Either I'm missing something, or this is just just dressing standard techniques with loads of meaningless jargon. Of course that’s a very popular way to operate in deep learning nowadays.
[1] Like, attention can draw from multiple tokens, sort of like how different spines of a dendrite can draw from multiple axons? Can’t make this stuff up.
>The current implementation adopts pseudo-spiking, where activations are approximated as spike-like signals at the tensor level, rather than true asynchronous event-driven spiking on neuromorphic hardware.
Isn't that in essence very similar to Quantization Aware Training (QaT)?
Can you explain more? Why would that be the case? What is being passed from one layer to the next is not a linear value but the delay until the next spike, which is very different.
SpikingBrain treats 'spikes' as 1-bit quantization stickers. True neural-level sparsity should be input-dependent, time-resolved, and self-organized during learning. If a new circuit diagram cannot 'grow' with every forward pass, then don't blame everyone for treating it as Another Sparse Marketing - oh wait, Neuromorphic Marketing.

** What the task requires **
Answer these three questions from the comments above about SpikingBrain, numbering your answers to match.
1. In pseudo-spiking, what are activations approximated as, and at what level?
2. According to the comment that begins "Can you explain more?", what is passed from one layer to the next instead of a linear value?
3. Which three qualities does the last comment say true neural-level sparsity should have?

** Exercise data **
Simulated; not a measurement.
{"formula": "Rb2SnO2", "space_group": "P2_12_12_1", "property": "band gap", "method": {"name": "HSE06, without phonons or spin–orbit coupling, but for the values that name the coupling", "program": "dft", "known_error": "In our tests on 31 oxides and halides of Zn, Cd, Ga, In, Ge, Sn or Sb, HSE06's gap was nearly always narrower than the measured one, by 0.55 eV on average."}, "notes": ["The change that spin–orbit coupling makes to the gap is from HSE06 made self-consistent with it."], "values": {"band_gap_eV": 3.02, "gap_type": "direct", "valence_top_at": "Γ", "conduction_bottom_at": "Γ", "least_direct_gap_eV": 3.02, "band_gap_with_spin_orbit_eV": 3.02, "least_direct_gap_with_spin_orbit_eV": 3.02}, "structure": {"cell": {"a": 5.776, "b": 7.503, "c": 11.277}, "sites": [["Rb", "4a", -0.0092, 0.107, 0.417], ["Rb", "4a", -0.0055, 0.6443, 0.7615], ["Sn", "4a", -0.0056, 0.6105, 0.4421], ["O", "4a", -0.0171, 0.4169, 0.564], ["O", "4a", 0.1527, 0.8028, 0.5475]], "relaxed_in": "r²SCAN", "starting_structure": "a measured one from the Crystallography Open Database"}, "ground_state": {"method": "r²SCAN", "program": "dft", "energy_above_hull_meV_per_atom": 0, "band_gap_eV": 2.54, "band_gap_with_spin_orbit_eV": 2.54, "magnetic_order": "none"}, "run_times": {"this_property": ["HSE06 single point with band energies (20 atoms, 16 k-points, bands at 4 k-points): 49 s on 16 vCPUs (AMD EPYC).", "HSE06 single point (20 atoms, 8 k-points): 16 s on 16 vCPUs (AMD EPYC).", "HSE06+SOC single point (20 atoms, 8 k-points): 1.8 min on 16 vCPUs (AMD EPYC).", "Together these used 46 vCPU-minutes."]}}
...
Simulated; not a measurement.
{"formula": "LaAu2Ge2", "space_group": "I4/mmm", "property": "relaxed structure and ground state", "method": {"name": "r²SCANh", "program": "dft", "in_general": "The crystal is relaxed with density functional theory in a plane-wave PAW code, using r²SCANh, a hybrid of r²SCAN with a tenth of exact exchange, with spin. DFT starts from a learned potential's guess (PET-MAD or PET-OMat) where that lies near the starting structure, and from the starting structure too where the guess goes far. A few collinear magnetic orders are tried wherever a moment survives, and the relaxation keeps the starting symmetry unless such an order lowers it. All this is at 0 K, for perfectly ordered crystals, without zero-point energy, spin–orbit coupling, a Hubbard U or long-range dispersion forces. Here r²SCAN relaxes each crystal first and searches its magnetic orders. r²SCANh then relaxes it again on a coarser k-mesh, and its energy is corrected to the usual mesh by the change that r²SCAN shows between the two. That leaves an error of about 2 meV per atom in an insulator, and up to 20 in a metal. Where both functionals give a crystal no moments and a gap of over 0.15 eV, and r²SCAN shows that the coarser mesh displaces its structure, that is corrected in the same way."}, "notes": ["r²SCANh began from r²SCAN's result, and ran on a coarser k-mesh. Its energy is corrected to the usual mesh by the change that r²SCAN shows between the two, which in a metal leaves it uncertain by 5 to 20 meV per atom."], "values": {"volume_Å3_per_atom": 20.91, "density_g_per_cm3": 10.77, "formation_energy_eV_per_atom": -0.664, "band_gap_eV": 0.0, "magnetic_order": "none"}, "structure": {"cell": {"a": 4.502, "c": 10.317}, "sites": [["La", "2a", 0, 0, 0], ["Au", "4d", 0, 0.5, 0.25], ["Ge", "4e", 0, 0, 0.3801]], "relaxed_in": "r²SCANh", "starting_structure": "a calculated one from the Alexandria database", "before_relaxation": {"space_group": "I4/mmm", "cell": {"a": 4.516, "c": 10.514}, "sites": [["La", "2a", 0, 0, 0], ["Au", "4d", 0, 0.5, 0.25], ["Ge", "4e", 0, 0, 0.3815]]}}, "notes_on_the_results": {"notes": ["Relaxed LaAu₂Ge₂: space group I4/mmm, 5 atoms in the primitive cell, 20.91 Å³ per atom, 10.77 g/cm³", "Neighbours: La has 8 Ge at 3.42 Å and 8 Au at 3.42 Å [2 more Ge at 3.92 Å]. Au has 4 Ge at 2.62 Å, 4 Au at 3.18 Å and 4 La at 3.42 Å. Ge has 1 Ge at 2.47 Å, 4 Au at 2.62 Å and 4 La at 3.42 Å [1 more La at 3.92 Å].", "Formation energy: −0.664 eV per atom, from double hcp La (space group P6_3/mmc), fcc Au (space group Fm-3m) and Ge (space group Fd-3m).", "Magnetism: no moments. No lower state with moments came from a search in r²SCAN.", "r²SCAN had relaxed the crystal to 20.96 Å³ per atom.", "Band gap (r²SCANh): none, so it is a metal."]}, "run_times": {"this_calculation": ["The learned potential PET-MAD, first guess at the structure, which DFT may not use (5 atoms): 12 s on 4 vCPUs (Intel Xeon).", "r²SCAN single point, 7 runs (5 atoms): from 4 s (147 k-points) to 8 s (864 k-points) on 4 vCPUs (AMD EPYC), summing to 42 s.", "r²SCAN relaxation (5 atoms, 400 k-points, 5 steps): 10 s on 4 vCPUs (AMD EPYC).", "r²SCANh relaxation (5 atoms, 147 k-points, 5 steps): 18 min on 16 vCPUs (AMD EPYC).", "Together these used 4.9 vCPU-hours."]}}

** Written response **
1. Spike-like signals, at the tensor level.
2. The delay until the next spike.
3. It should be input-dependent, time-resolved, and self-organized during learning.